------ EXTRACTED TEXT ------

The hopes and expectations are still high even as the governor takes oath of allegiance to mark the commencement of his second term in office. For many, it is time for Samuel Ortom to make the people reposed or redevelop confidence in his government through robust and physically viable developmental projects that tends to transform the state and improve the livelihood of every Benue citizenry.

Expectedly, our Correspondents spoke to some Benue citizens who spoke on their expectations from the second term of governor Samuel Ortom One of them, an elder statesman and former permanent Secretary in the state, Engr. Peter Torjum, expects the governor to take development to the rural areas of the 23 local governments of the state. He also wants the governor to address the issue of welfare of workers and pensioners in the State.

“The governor should take development to the rural areas because his first four years witnessed low presence in the rural areas of the state. So he should focus on the grass roots.

“Let him bring in technocrats who can perform very well so that his second term will not be abysmal. He needs competent hands run his second term. It is key.

“In the area of welfare, I know the salary is regular now, except for the arrears. So he should try to pay we pensioners our wages as at when due, that is most important. And he should then pay some gratuities and pensions arrears. All these things if he pays then we will be very happy and support him to run his second term very well,” Engr Peter Torjum said.

A youth, Mr. Terseer Bamber wants the governor to cash in on agriculture which is the main stead of the people so as to improve the economy of the state.

“The expectations of an average Benue person is development beyond what we have seen in time past. We expect job creation, infrastructural development and most importantly assuming our position in the comparative advantage we have, which is agriculture. In the past four years of Ortom administration, we have not seen these things as Benue youths, come to limelight.

------

DESCRIPTION OF THE TASK - According to the article on expectations for Governor Samuel Ortom's second term, what former position in the state did Engr. Peter Torjum hold?

------ ENTRIES SUPPLIED ------

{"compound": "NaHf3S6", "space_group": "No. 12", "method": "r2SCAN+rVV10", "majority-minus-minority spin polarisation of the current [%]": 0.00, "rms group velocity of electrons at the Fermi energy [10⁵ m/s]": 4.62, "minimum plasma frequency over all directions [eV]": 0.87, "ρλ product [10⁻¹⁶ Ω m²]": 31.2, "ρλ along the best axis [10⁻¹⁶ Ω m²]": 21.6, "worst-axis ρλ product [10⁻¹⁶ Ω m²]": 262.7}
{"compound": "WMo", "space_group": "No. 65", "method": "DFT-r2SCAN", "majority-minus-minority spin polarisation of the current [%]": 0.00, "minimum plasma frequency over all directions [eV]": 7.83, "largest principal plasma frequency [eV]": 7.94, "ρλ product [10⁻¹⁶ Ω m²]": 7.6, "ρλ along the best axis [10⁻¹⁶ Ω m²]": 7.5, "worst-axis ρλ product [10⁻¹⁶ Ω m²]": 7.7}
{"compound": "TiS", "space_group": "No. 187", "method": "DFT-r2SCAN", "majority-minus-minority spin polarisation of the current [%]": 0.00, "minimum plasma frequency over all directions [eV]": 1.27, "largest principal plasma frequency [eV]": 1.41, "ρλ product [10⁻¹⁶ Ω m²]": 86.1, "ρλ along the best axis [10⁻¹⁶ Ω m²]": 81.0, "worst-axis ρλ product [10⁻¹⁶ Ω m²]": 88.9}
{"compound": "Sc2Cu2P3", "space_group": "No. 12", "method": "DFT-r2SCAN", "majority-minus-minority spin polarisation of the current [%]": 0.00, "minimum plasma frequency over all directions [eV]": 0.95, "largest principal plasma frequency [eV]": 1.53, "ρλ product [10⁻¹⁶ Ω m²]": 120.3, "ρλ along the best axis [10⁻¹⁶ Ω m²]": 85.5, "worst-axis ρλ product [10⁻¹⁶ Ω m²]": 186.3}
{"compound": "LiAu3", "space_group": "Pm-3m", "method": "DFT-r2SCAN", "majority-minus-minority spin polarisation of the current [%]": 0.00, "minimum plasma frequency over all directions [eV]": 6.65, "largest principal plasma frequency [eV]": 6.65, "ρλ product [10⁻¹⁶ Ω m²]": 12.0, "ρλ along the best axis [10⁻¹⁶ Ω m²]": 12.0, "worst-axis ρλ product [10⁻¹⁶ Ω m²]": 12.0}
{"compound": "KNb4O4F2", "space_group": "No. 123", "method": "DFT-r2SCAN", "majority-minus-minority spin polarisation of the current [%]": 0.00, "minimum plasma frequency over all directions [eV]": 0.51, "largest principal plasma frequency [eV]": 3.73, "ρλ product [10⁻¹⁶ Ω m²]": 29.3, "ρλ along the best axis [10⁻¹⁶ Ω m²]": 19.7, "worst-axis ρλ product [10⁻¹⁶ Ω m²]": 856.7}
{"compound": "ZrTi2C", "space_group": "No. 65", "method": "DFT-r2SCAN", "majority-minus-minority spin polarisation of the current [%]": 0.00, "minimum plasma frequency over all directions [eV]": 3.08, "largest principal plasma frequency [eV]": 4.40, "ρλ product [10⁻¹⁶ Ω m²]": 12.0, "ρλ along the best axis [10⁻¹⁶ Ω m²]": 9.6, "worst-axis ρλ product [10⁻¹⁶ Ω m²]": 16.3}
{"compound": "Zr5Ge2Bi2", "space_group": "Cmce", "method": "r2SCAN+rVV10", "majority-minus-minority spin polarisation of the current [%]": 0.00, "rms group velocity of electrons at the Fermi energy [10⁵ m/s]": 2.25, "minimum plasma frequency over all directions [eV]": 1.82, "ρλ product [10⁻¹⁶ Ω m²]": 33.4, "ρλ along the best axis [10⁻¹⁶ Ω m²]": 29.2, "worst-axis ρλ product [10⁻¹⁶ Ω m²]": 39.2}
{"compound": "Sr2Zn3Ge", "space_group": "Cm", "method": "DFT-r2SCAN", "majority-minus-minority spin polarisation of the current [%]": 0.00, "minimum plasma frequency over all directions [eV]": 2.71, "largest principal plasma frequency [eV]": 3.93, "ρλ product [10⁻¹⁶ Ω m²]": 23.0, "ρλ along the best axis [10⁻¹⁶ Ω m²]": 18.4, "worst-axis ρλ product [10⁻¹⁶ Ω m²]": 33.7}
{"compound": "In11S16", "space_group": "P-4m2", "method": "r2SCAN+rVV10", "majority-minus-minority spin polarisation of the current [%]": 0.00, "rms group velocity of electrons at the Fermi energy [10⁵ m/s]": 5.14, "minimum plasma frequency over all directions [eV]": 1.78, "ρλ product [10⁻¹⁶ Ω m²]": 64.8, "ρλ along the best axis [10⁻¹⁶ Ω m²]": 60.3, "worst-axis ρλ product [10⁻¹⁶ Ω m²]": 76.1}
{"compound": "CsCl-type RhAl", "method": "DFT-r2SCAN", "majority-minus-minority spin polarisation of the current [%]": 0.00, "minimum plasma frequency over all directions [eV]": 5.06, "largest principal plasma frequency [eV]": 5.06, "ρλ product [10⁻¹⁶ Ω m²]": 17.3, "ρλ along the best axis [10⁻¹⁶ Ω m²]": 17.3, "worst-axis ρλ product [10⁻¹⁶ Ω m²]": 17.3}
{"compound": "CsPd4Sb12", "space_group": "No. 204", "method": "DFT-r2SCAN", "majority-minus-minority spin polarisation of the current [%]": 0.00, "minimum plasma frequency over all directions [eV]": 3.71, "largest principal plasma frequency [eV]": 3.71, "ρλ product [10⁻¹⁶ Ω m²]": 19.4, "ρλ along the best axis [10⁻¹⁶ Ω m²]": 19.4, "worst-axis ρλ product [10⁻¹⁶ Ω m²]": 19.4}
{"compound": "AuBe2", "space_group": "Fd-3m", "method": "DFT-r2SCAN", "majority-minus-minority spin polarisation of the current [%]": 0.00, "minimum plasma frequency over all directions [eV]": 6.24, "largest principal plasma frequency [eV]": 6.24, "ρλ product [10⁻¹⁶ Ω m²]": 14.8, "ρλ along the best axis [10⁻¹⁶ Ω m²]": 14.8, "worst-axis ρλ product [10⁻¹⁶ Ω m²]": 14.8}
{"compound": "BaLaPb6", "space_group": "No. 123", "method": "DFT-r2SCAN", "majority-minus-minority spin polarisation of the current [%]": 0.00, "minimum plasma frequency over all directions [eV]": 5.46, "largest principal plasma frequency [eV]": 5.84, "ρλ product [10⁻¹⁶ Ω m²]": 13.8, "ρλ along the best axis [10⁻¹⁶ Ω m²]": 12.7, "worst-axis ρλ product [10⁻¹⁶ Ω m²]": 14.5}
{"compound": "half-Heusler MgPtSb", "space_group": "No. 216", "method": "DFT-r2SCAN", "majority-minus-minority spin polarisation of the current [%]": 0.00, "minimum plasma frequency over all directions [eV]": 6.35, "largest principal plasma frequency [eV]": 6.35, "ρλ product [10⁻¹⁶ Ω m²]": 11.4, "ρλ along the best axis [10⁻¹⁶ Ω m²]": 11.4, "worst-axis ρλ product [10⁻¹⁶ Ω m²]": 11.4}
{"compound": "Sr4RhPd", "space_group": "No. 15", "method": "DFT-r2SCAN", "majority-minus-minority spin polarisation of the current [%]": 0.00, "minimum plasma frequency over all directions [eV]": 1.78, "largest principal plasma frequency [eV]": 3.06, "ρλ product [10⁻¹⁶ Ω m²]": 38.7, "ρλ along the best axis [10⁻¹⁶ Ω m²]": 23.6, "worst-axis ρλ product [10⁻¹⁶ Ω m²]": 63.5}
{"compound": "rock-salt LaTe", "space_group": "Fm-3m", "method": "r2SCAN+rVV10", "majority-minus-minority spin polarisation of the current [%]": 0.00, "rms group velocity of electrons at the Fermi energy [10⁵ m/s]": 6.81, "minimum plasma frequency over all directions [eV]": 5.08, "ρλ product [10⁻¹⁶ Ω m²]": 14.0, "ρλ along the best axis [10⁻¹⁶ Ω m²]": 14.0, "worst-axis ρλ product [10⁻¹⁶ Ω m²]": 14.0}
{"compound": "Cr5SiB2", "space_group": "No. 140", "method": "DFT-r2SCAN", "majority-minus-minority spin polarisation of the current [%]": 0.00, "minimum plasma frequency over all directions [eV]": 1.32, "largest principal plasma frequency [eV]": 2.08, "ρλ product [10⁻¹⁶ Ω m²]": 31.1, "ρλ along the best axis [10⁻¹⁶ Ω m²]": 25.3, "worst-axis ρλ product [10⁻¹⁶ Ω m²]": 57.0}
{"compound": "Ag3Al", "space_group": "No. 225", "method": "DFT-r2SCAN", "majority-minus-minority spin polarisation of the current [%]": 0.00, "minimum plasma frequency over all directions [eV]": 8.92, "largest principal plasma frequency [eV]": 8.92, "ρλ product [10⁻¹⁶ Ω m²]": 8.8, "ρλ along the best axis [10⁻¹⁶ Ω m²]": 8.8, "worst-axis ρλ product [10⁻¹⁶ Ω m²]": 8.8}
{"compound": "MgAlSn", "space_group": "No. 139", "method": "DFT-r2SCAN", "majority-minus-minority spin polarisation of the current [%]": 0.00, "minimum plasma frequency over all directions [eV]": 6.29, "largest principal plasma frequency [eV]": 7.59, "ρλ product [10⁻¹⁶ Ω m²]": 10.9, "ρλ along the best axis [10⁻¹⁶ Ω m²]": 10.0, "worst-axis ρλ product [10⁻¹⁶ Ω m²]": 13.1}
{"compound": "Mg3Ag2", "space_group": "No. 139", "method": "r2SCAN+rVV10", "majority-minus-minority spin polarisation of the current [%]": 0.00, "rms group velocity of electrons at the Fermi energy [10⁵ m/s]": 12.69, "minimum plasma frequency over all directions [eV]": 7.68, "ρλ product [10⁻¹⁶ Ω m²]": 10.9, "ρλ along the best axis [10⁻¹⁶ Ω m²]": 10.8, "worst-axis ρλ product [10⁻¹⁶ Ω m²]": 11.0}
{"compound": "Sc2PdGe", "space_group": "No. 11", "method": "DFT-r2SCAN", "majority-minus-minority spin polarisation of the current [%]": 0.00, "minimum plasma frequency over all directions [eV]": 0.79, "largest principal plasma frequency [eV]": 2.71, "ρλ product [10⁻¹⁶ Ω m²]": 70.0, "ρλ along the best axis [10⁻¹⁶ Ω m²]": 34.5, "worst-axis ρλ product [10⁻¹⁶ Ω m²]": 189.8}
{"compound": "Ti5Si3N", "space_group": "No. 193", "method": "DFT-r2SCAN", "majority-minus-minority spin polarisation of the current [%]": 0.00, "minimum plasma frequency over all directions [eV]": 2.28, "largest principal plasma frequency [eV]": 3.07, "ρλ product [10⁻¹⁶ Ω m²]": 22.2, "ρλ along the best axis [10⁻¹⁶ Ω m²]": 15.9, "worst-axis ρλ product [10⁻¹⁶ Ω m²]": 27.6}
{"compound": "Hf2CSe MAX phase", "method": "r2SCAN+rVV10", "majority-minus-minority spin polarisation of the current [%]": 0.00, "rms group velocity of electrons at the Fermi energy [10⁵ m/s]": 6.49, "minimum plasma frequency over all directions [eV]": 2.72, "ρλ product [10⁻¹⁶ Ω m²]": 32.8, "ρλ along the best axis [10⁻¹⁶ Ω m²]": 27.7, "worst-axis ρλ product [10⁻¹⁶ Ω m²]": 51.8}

------

SOLUTION TO THIS PROBLEM - Permanent Secretary